Metadata-Version: 2.1
Name: peroxymanova
Version: 0.2.0
Classifier: Programming Language :: Rust
Classifier: Programming Language :: Python :: Implementation :: CPython
Classifier: Programming Language :: Python :: Implementation :: PyPy
Requires-Dist: numpy >=1.15, <1.27
Requires-Dist: scipy >=1.1, <1.13
Requires-Python: >=3.8, <3.13
Description-Content-Type: text/markdown; charset=UTF-8; variant=GFM

# Peroxymanova

This project is essentially an implementation of PERMANOVA ([wiki link](https://en.wikipedia.org/wiki/Permutational_analysis_of_variance), doi:[10.1111/j.1442-9993.2001.01070.pp.x](https://onlinelibrary.wiley.com/doi/10.1111/j.1442-9993.2001.01070.pp.x)) in Rust.

PERMANOVA (Permutational Multivariate Analysis of Variance) is a method for comparing groups of mathematical objects, requiring only a dissimilarity matrix between them, as opposed to having a notion of an average, like the one used in classical ANOVA. This is incredibly useful, since it is massively easier to define a dissimilarity than a mean: there is no obvious "average graph", "average neural network" or an "average RL policy", but with a little bit of hand waving one can define distances, or dissimilarities between a pair of such entities.

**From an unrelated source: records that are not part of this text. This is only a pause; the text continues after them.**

First-principles data

| Formula | Symmetry | System | Functional | Volume [Å³ per atom] | experiment |
|---|---|---|---|---|---|
| K2NaCoF6 | Immm | - | r²SCAN+U | 14 | - |
| BiMgO2Br | Amm2, No. 38 | - | r²SCAN+rVV10 | 18 | - |
| NbRh | P4/mmm, No. 123 | - | GGA-PBE | 16 | volume 15.38 Å³/atom (diffraction) |
| Rb2MoO4 | Fd-3m, No. 227 | - | r²SCAN | 20 | Rb2MoO4 (C2/m): volume 20.24 Å³/atom (diffraction) |
| RaAl2Se4 | C222 | - | HSEsol | 29 | - |
| spinel ZnCo2O4 | - | without spin polarization | r²SCAN+U | 9 | - |
| Pb6Al2Ge6O21 | P321, No. 150 | - | r²SCAN+rVV10 | 14 | - |
| LiRh6Si4 | P-6m2, No. 187 | - | r²SCAN | 14 | - |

Calculated properties

Cu3Au-type MnPt3 (spin-polarized, FM) was studied in DFT (PBEsol), where its density of states within about 0.4 eV of the Fermi level equals 0.798 states/eV per atom, its spin polarisation near the Fermi level equals 35.24 % and its largest spin moment on one atom equals 3.705 μB. In experiments on MnPt3 (Cu3Au type, Pm-3m), the ordered moment is 3.64 μB (for Mn, ordered state).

Simulation summary

PBE gives the (11-20) ordered Hf₀.₅Zr₀.₅N surface (P-6m2, #187) (d_slab = 4.7 Å) a work function of 3.07 eV.
AM05 gives nickel zirconium phosphide (NiZrP₂) (P4/nmm, #129) a density of states within about 0.2 eV of the Fermi level of 0.426 states/eV per atom.
SevenNet-l3i5 (machine-learned potential) predicts that the Cu-Bi compound CuBi₂ (I4/mcm, #140) (remark: without LO-TO splitting) has a top optical phonon of 92 cm-1.
PBEsol gives the (001) epsilon-cobalt monosilicide surface (d_slab = 6.6 Å) a mean distance to the nearest neighbour of 2.289 Å, a distance between the film's outermost nuclei of 5.095 Å and a shortest distance between two atoms of 2.268 Å.
LDA gives PbGeSe2 (I41/amd) an energy of formation of -0.33 eV/atom.
optB88-vdW gives a neutral native selenium interstitial in Se₂Te₂VW (P-6m2, #187) (relative to the pure elements, supercell of 24 atoms) (remark: doubtful: it includes the strain energy of another functional's geometry) a defect formation energy of 1.67 eV.
MACE-MPA-0 (machine-learned potential) gives In substituting for Cd in chalcopyrite CdSiAs2 (I-42d) (1 in 8) a substitution energy of 0.08 eV.
PBE+D3(BJ) predicts that an isolated sheet of titanium tin selenide (TiSnSe₄) (C2/m, #12) (1-layer-thick film) has a density of states within about 0.2 eV of the Fermi level of 0.209 states/eV per atom.
LDA predicts that B2 LiMg (Pm-3m, #221) has a density of states within about 0.4 eV of the Fermi level of 0.407 states/eV per atom, a shear modulus (Hill average) of 18.89 GPa, a Young's modulus (Hill average) of 46.49 GPa, a Poisson's ratio (Hill average) of 0.231, a longitudinal speed of sound in a polycrystal of 6.276 km/s and a transverse speed of sound in a polycrystal of 3.714 km/s.
PBEsol gives Al₃AsGa₂InP₅ (Cm, #8) a volume of 21.5 Å³/atom.
PBE gives ordered Si₂.₅Ge₀.₅N₄ (Pm, #6) a density of 3.517 g/cm³, a mean distance to the nearest neighbour of 1.751 Å, a lattice constant a of 7.723 Å, a lattice constant b of 2.957 Å, a lattice constant c of 7.746 Å and a β of the conventional cell of 119.8 °.
PBEsol gives the (311) face of Co-Cu compound CoCu₂ (Fm-3m, #225) (d_slab = 8.2 Å) a net moment of 0.58 μB/atom.
r2SCAN0 predicts that a neutral vacancy on the oxygen sublattice (3-fold site) in GeO₄Pb (Cmmm, #65) (periodic cell with 24 atoms) has a calculated widest gap near the Fermi level of 1.620 eV and a calculated gap between filled and empty levels of 1.620 eV.
PBE gives the (100) surface of CdZn4S5 (I-4m2) (7.8 Å film) a mean distance to the nearest neighbour of 2.325 Å, a distance between the film's outermost nuclei of 6.366 Å and a shortest distance between two atoms of 2.288 Å.
LDA predicts that the (0001) hexagonal vanadium disilicide surface (d_slab = 12.6 Å) (remark: doubtful) has a work function of 4.37 eV. Experimentally, VSi2 (P6222) has a work function of 3.2 eV (298 K).
LDA gives the (001) rock-salt aluminum nitride surface (d_slab = 22.2 Å) (remark: doubtful: it includes the strain energy of another functional's geometry) a surface energy of 1.74 J/m2.
r2SCAN predicts that the (110) face of strontium calcium osmium hydride (SrCaOsH₆) (F-43m, #216) (d_slab = 10.4 Å) has an ionization energy of 4.05 eV.
SevenNet-0 (machine-learned potential) gives rubidium potassium tin oxide (RbKSn₂O₃) (R-3m, #166) a bulk modulus of 19 GPa.
SevenNet-0 (machine-learned potential) predicts that CoNiSi4 (R-3m) has a volume of 13.1 Å³/atom.
PBEsol predicts that the (11-20) face of tantalum tungsten nitride (TaWN₂) (P3m1, #156) (d_slab = 4.6 Å) has a calculated band gap of 0.00 eV.
PBEsol gives hcp cadmium a resistivity times mean free path, ρλ (along c) of 10.80 10⁻¹⁶ Ω m².
PBEsol predicts that the (010) face of ruthenium iridium oxide (RuIrO₄) (Cmmm, #65) (d_slab = 12.6 Å) has a work function of 5.89 eV.
rSCAN predicts that the Li-Y-Hf-Zr compound LiYHfZr (P3m1, #156) has an energy of formation of 0.20 eV/atom.
PBEsol gives a silicon dopant on a hafnium site in t-hafnium oxide (12.5% Si doping, +3% biaxial strain in the (001) plane) a lattice constant a of 3.659 Å, a lattice constant c of 4.918 Å, a mean distance from the doped site to its 4 nearest neighbours of 1.709 Å and a change in volume per atom of -3.158 %.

r²SCAN+D3(BJ) predicts that C2H3P5O2 (space group P212121) (remark: doubtful: it includes the strain energy of another functional's geometry) has a formation enthalpy of -0.2 eV atom⁻¹.
HSE06 predicts that Ba3Zn2Ge2 (space group Immm) has a formation enthalpy of -0.5 eV atom⁻¹.
AM05 predicts that Ti4InC2O (space group P-6m2) has an average DOS within approximately ±0.2 eV of the Fermi level of 0.366 states/eV per atom.
HSE06+D3 predicts that C6H10ClNPbS2 (space group P-1) has a calculated band-gap energy of 4.2 eV.
r²SCAN+D3(BJ) gives F (fluorine) (space group Cmce) (remark: doubtful) an average volume per atom of 13 Å³/atom.
r2SCAN gives CoNiV2As4 (space group P-3m1) a density ρ of 7.414 g/cm^3, a mean NN distance of 2.404 Å, a unit-cell edge length a of 3.437 Å, a lattice parameter c of 11.37 Å and an average distance from the As site to its 6 nearest neighbors of 2.443 Å.
LDA predicts that Au7Pb (space group Fm-3m) (remark: without LO-TO splitting) has a highest phonon wavenumber at q = 0 (without LO–TO splitting) of 146 cm⁻¹.
WC predicts that Rh2CoBi (space group I4/mmm) has a formation enthalpy of 0.1 eV atom⁻¹.
r2SCAN predicts that Y4AuHg (space group P4/mmm) (constrained to the Y4AuZn lattice) has an average DOS within approximately ±0.2 eV of the Fermi level of 1.651 states/eV per atom, an arithmetic mean of the Voigt and Reuss shear moduli of 26.26 GPa, a modulus of elasticity (Hill average) of 69.35 GPa, an elastic tensor component C11 of 98.31 GPa, an elastic tensor component C12 of 47.60 GPa and an elastic tensor component C13 of 53.44 GPa.
r2SCAN predicts that Ga3BN2P2 (space group P3m1) has an average DOS within approximately ±0.2 eV of the Fermi level of 0.070 states/eV per atom.
PBEsol predicts that Ag2AlGaO4 (space group C2/m) has a density ρ of 6.831 g/cm^3, a mean NN distance of 1.990 Å, a unit-cell edge length a of 5.082 Å, a b of 2.934 Å, a lattice parameter c of 12.27 Å and a β (conventional cell) of 90.00 °.
PET-OMat-S (machine-learned potential) predicts that TiVCr2N4 (space group Pmm2) (remark: without LO-TO splitting) has a highest phonon wavenumber at q = 0 (without LO–TO splitting) of 591 cm⁻¹.
LDA gives PbMgS2 (space group P3m1) (at 2 GPa) a calculated direct band gap of 1.359 eV.
PET-OMat-S (machine-learned potential) gives Hf2IrSi2 (space group P4/mbm) (+4.5% [100]/[001] shear strain) a strain-induced change in total energy of 11.48 meV atom⁻¹ and a shear stress of 4.999 GPa.
r²SCAN+D3(BJ) predicts that Sb2Te3 (antimony telluride) (space group R-3m) (ε_biax = -1.5% in the (10-10) plane) has a lattice parameter c of 58.02 Å, a density ρ of 6.669 g/cm^3, a mean NN distance of 2.992 Å, a minimum first-shell distance around Sb of 2.944 Å, a d_max from Sb to its first coordination shell of 3.196 Å and an ε_⊥ (normal to the (10-10) plane) of 2.260 %. Measurements on unstrained Sb2Te3 (tetradymite, R-3m) find a density of 6.44 g/cm³.
BEEF-vdW predicts that Pb4Hf3RuO12 (space group P4/mmm) has an average DOS within approximately ±0.4 eV of the Fermi level of 0.233 states/eV per atom.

This package aims to provide quality-of-life bells and whistles that turn this incredible method into something useful day to day. It implements the following workflow:

1. Accept a `Collection` of some things `T`, a `Callable` that can compare two of those `T`, returning a float, and a `Collection` of labels that indicate to which group a given thing `T` belongs to
2. Efficiently run the `Callable[[T,T], float]` for every possible pair of objects in the `Collection` and build a dissimilarity matrix
3. Given the dissimilarity matrix and a `Collection` of group-indicating labels, run the PERMANOVA algorithm to get a test statistic and a p-value for the null hypothesis of the groups being all and the same. This step requires a lot of permutations to get the p-value so run it *blazingly fast* in Rust

Strategic roadmap:
- Actually make it multivariate since a single p-value for a single "difference" is kind of just one-way permutational ANOVA.
- Make a fancy parallelization backend interface for computing pairwise distances. Maybe there could be a backend='ray' that would actually search for a full ray cluster?
- Since we dream of ray, should we get a cluster for rust side as well? :)